The response should be the complete listing below, unchanged.

• DATA BELOW:
= = = = =

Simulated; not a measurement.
{"formula": "CaInTaO5", "space_group": "C2/c", "property": "spin–orbit splittings at the band edges", "method": {"name": "r²SCAN with spin–orbit coupling", "program": "dft", "known_error": "In our tests on 11 semiconductors with no atom heavier than tellurium, r²SCAN's split-off energies were typically 5% under the measured ones (in Carrier and Wei, arXiv:cond-mat/0403409), while its gaps are usually too narrow, and its spin splittings have had only one test against measurement (Sakano et al., arXiv:1205.3005)."}, "notes": ["The bands, and so the gap, were made self-consistent with spin–orbit coupling, with no atom moved.", "The crystal has an inversion, which with time reversal keeps every level twofold, so no band's spins are split.", "Coordinates of k are in the reciprocal axes of the conventional cell.", "The remaining notes are on the crystal's structure and ground state.", "In a wide-gap oxide of Ti, V, Nb, Ta, Mo or W, the gap in r²SCAN is typically 0 to 15% below the measured edge of absorption, by our tests."], "caution": "The crystal's structure or ground state is in some doubt; see the notes after the results.", "structure": {"cell": {"a": 7.721, "b": 9.151, "c": 7.776, "beta": 118.78}, "sites": [["Ca", "4e", 0, 0.3053, 0.25], ["In", "4e", 0, 0.6631, 0.25], ["Ta", "4a", 0, 0, 0], ["O", "4e", 0, 0.0415, 0.25], ["O", "8f", 0.0147, 0.2172, 0.5367], ["O", "8f", 0.2091, 0.4977, 0.8631]], "relaxed_in": "r²SCAN", "starting_structure": "a calculated one from the Open Quantum Materials Database"}, "values": {"r²SCAN_gap_without_the_coupling_eV": 3.2, "r²SCAN_gap_with_the_coupling_eV": 3.2, "valence_top_at": "near k = (0.5, 0, −0.04)", "conduction_bottom_at": "Γ", "valence_spin_splitting_meV": 0, "valence_spin_splitting_coefficient_α_eV_Å": 0, "conduction_spin_splitting_meV": 0, "conduction_spin_splitting_coefficient_α_eV_Å": 0}, "ground_state": {"method": "r²SCAN", "program": "dft", "energy_above_hull_meV_per_atom": 126, "magnetic_order": "none"}, "notes_on_the_results": {"notes": ["Without the coupling, neither edge is a threefold level that lies clear of the other bands, so no split-off energy is given.", "The remaining notes are on the crystal's structure and ground state.", "The crystal's relaxation moved far from the starting structure."]}, "run_times": {"this_property": ["r²SCAN+SOC single point with band energies (16 atoms, 36 k-points, with a search for the band edges over many further k-points): 11 s on 16 vCPUs (AMD EPYC)."]}}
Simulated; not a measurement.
{"formula": "Rb3CoF6", "space_group": "C2/m", "property": "electric field gradients and quadrupole couplings", "method": {"name": "r²SCAN+U (U = 2.3 eV on Co)", "program": "dft", "known_error": "In our tests on 74 crystals, none a known magnet or with a U, 83 quadrupole couplings lay typically 10% from the measured ones, but small ones can be far off, and in four salts with nearly degenerate d orbitals Fe's Mössbauer splittings were mostly 1.6 to 3 times too large."}, "notes": ["The gradients are for atoms at rest. Vzz is the tensor's principal value of largest size. A coupling is the size of eQVzz/h, for the isotope's tabulated quadrupole moment Q (Stone, IAEA, INDC(NDS)-0833, 2021). A site's number counts its element's sites in the structure's order.", "The gradients are those of the magnetic state, whose order, uneven filling of the orbitals or slight distortion can give a site a gradient or an asymmetry that the structure's symmetry forbids. Where it makes a site's atoms differ, the largest is given. An NQR line leaves out the hyperfine field of that order, which would split it.", "The remaining notes are on the crystal's structure and ground state.", "In our tests on five chlorides and bromides, the gap in r²SCAN with a U was up to 1.5 eV too narrow. We have tested no fluoride, whose gap may be several eV too narrow.", "r²SCAN+U can choose the wrong magnetic order, or give one to a crystal that really has none.", "With a U, an order of the d orbitals can distort a crystal far more than it really does."], "caution": "The crystal's structure or ground state is in some doubt; see the notes after the results.", "values": {"sites": {"Rb1": {"Vzz_1e21_V_per_m2": -3.73, "asymmetry": 0.46, "isotope": "87Rb", "quadrupole_coupling_size_MHz": 12.0, "highest_NQR_line_MHz": 6.22}, "Rb2": {"Vzz_1e21_V_per_m2": 2.11, "asymmetry": 0.8, "isotope": "87Rb", "quadrupole_coupling_size_MHz": 6.83, "highest_NQR_line_MHz": 3.76}, "Co": {"Vzz_1e21_V_per_m2": 23.7, "asymmetry": 0.13, "Vzz_axis": "along b", "isotope": "59Co", "quadrupole_coupling_size_MHz": 241, "highest_NQR_line_MHz": 51.6}, "F1": {"Vzz_1e21_V_per_m2": 7.0, "asymmetry": 0.44}, "F2": {"Vzz_1e21_V_per_m2": 7.19, "asymmetry": 0.21}}}, "structure": {"cell": {"a": 10.782, "b": 6.225, "c": 6.488, "beta": 123.04}, "sites": [["Rb", "2a", 0, 0, 0], ["Rb", "4i", 0.2416, 0, 0.7348], ["Co", "2d", 0, 0.5, 0.5], ["F", "4i", 0.2958, 0, 0.2163], ["F", "8j", 0.0475, 0.2803, 0.3483]], "relaxed_in": "r²SCAN+U (U = 2.3 eV on Co)", "starting_structure": "a calculated one from the Materials Cloud three-dimensional crystals database, as copied in the data set Massive Atomic Diversity"}, "ground_state": {"method": "r²SCAN+U", "program": "dft", "energy_above_hull_meV_per_atom": 0, "magnetic_order": "antiferromagnetic"}, "notes_on_the_results": {"notes": ["By Löwdin's projections, Co's d orbitals hold 6.69 electrons, and dxy + dx²−y² − (dxz + dyz)/2 − dz² is +0.80, with z along the axis of Vzz. These counts move charge from anions to cations, so they compare only between sites with like neighbours, and to about 0.03 electron. A positive imbalance makes Vzz more positive, but uneven p orbitals, which aren't counted, often outweigh it.", "The remaining notes are on the crystal's structure and ground state.", "The crystal's relaxation began in space group Fm-3m with 10 atoms in the primitive cell, and didn't keep that symmetry.", "The electrons with a U may settle in several states, and this is the lowest that a search found in this cell."]}, "run_times": {"this_property": ["r²SCAN+U single point with electric field gradients (20 atoms, 108 k-points, spin-polarised): 19 s on 16 vCPUs (AMD EPYC).", "r²SCAN+U single point (20 atoms, 108 k-points, spin-polarised): 22 s on 16 vCPUs (AMD EPYC).", "Together these used 11 vCPU-minutes."]}}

= = = = =

• ANSWER FOR THIS EXERCISE:
Simulated; not a measurement.
{"formula": "CaInTaO5", "space_group": "C2/c", "property": "spin–orbit splittings at the band edges", "method": {"name": "r²SCAN with spin–orbit coupling", "program": "dft", "known_error": "In our tests on 11 semiconductors with no atom heavier than tellurium, r²SCAN's split-off energies were typically 5% under the measured ones (in Carrier and Wei, arXiv:cond-mat/0403409), while its gaps are usually too narrow, and its spin splittings have had only one test against measurement (Sakano et al., arXiv:1205.3005)."}, "notes": ["The bands, and so the gap, were made self-consistent with spin–orbit coupling, with no atom moved.", "The crystal has an inversion, which with time reversal keeps every level twofold, so no band's spins are split.", "Coordinates of k are in the reciprocal axes of the conventional cell.", "The remaining notes are on the crystal's structure and ground state.", "In a wide-gap oxide of Ti, V, Nb, Ta, Mo or W, the gap in r²SCAN is typically 0 to 15% below the measured edge of absorption, by our tests."], "caution": "The crystal's structure or ground state is in some doubt; see the notes after the results.", "structure": {"cell": {"a": 7.721, "b": 9.151, "c": 7.776, "beta": 118.78}, "sites": [["Ca", "4e", 0, 0.3053, 0.25], ["In", "4e", 0, 0.6631, 0.25], ["Ta", "4a", 0, 0, 0], ["O", "4e", 0, 0.0415, 0.25], ["O", "8f", 0.0147, 0.2172, 0.5367], ["O", "8f", 0.2091, 0.4977, 0.8631]], "relaxed_in": "r²SCAN", "starting_structure": "a calculated one from the Open Quantum Materials Database"}, "values": {"r²SCAN_gap_without_the_coupling_eV": 3.2, "r²SCAN_gap_with_the_coupling_eV": 3.2, "valence_top_at": "near k = (0.5, 0, −0.04)", "conduction_bottom_at": "Γ", "valence_spin_splitting_meV": 0, "valence_spin_splitting_coefficient_α_eV_Å": 0, "conduction_spin_splitting_meV": 0, "conduction_spin_splitting_coefficient_α_eV_Å": 0}, "ground_state": {"method": "r²SCAN", "program": "dft", "energy_above_hull_meV_per_atom": 126, "magnetic_order": "none"}, "notes_on_the_results": {"notes": ["Without the coupling, neither edge is a threefold level that lies clear of the other bands, so no split-off energy is given.", "The remaining notes are on the crystal's structure and ground state.", "The crystal's relaxation moved far from the starting structure."]}, "run_times": {"this_property": ["r²SCAN+SOC single point with band energies (16 atoms, 36 k-points, with a search for the band edges over many further k-points): 11 s on 16 vCPUs (AMD EPYC)."]}}
Simulated; not a measurement.
{"formula": "Rb3CoF6", "space_group": "C2/m", "property": "electric field gradients and quadrupole couplings", "method": {"name": "r²SCAN+U (U = 2.3 eV on Co)", "program": "dft", "known_error": "In our tests on 74 crystals, none a known magnet or with a U, 83 quadrupole couplings lay typically 10% from the measured ones, but small ones can be far off, and in four salts with nearly degenerate d orbitals Fe's Mössbauer splittings were mostly 1.6 to 3 times too large."}, "notes": ["The gradients are for atoms at rest. Vzz is the tensor's principal value of largest size. A coupling is the size of eQVzz/h, for the isotope's tabulated quadrupole moment Q (Stone, IAEA, INDC(NDS)-0833, 2021). A site's number counts its element's sites in the structure's order.", "The gradients are those of the magnetic state, whose order, uneven filling of the orbitals or slight distortion can give a site a gradient or an asymmetry that the structure's symmetry forbids. Where it makes a site's atoms differ, the largest is given. An NQR line leaves out the hyperfine field of that order, which would split it.", "The remaining notes are on the crystal's structure and ground state.", "In our tests on five chlorides and bromides, the gap in r²SCAN with a U was up to 1.5 eV too narrow. We have tested no fluoride, whose gap may be several eV too narrow.", "r²SCAN+U can choose the wrong magnetic order, or give one to a crystal that really has none.", "With a U, an order of the d orbitals can distort a crystal far more than it really does."], "caution": "The crystal's structure or ground state is in some doubt; see the notes after the results.", "values": {"sites": {"Rb1": {"Vzz_1e21_V_per_m2": -3.73, "asymmetry": 0.46, "isotope": "87Rb", "quadrupole_coupling_size_MHz": 12.0, "highest_NQR_line_MHz": 6.22}, "Rb2": {"Vzz_1e21_V_per_m2": 2.11, "asymmetry": 0.8, "isotope": "87Rb", "quadrupole_coupling_size_MHz": 6.83, "highest_NQR_line_MHz": 3.76}, "Co": {"Vzz_1e21_V_per_m2": 23.7, "asymmetry": 0.13, "Vzz_axis": "along b", "isotope": "59Co", "quadrupole_coupling_size_MHz": 241, "highest_NQR_line_MHz": 51.6}, "F1": {"Vzz_1e21_V_per_m2": 7.0, "asymmetry": 0.44}, "F2": {"Vzz_1e21_V_per_m2": 7.19, "asymmetry": 0.21}}}, "structure": {"cell": {"a": 10.782, "b": 6.225, "c": 6.488, "beta": 123.04}, "sites": [["Rb", "2a", 0, 0, 0], ["Rb", "4i", 0.2416, 0, 0.7348], ["Co", "2d", 0, 0.5, 0.5], ["F", "4i", 0.2958, 0, 0.2163], ["F", "8j", 0.0475, 0.2803, 0.3483]], "relaxed_in": "r²SCAN+U (U = 2.3 eV on Co)", "starting_structure": "a calculated one from the Materials Cloud three-dimensional crystals database, as copied in the data set Massive Atomic Diversity"}, "ground_state": {"method": "r²SCAN+U", "program": "dft", "energy_above_hull_meV_per_atom": 0, "magnetic_order": "antiferromagnetic"}, "notes_on_the_results": {"notes": ["By Löwdin's projections, Co's d orbitals hold 6.69 electrons, and dxy + dx²−y² − (dxz + dyz)/2 − dz² is +0.80, with z along the axis of Vzz. These counts move charge from anions to cations, so they compare only between sites with like neighbours, and to about 0.03 electron. A positive imbalance makes Vzz more positive, but uneven p orbitals, which aren't counted, often outweigh it.", "The remaining notes are on the crystal's structure and ground state.", "The crystal's relaxation began in space group Fm-3m with 10 atoms in the primitive cell, and didn't keep that symmetry.", "The electrons with a U may settle in several states, and this is the lowest that a search found in this cell."]}, "run_times": {"this_property": ["r²SCAN+U single point with electric field gradients (20 atoms, 108 k-points, spin-polarised): 19 s on 16 vCPUs (AMD EPYC).", "r²SCAN+U single point (20 atoms, 108 k-points, spin-polarised): 22 s on 16 vCPUs (AMD EPYC).", "Together these used 11 vCPU-minutes."]}}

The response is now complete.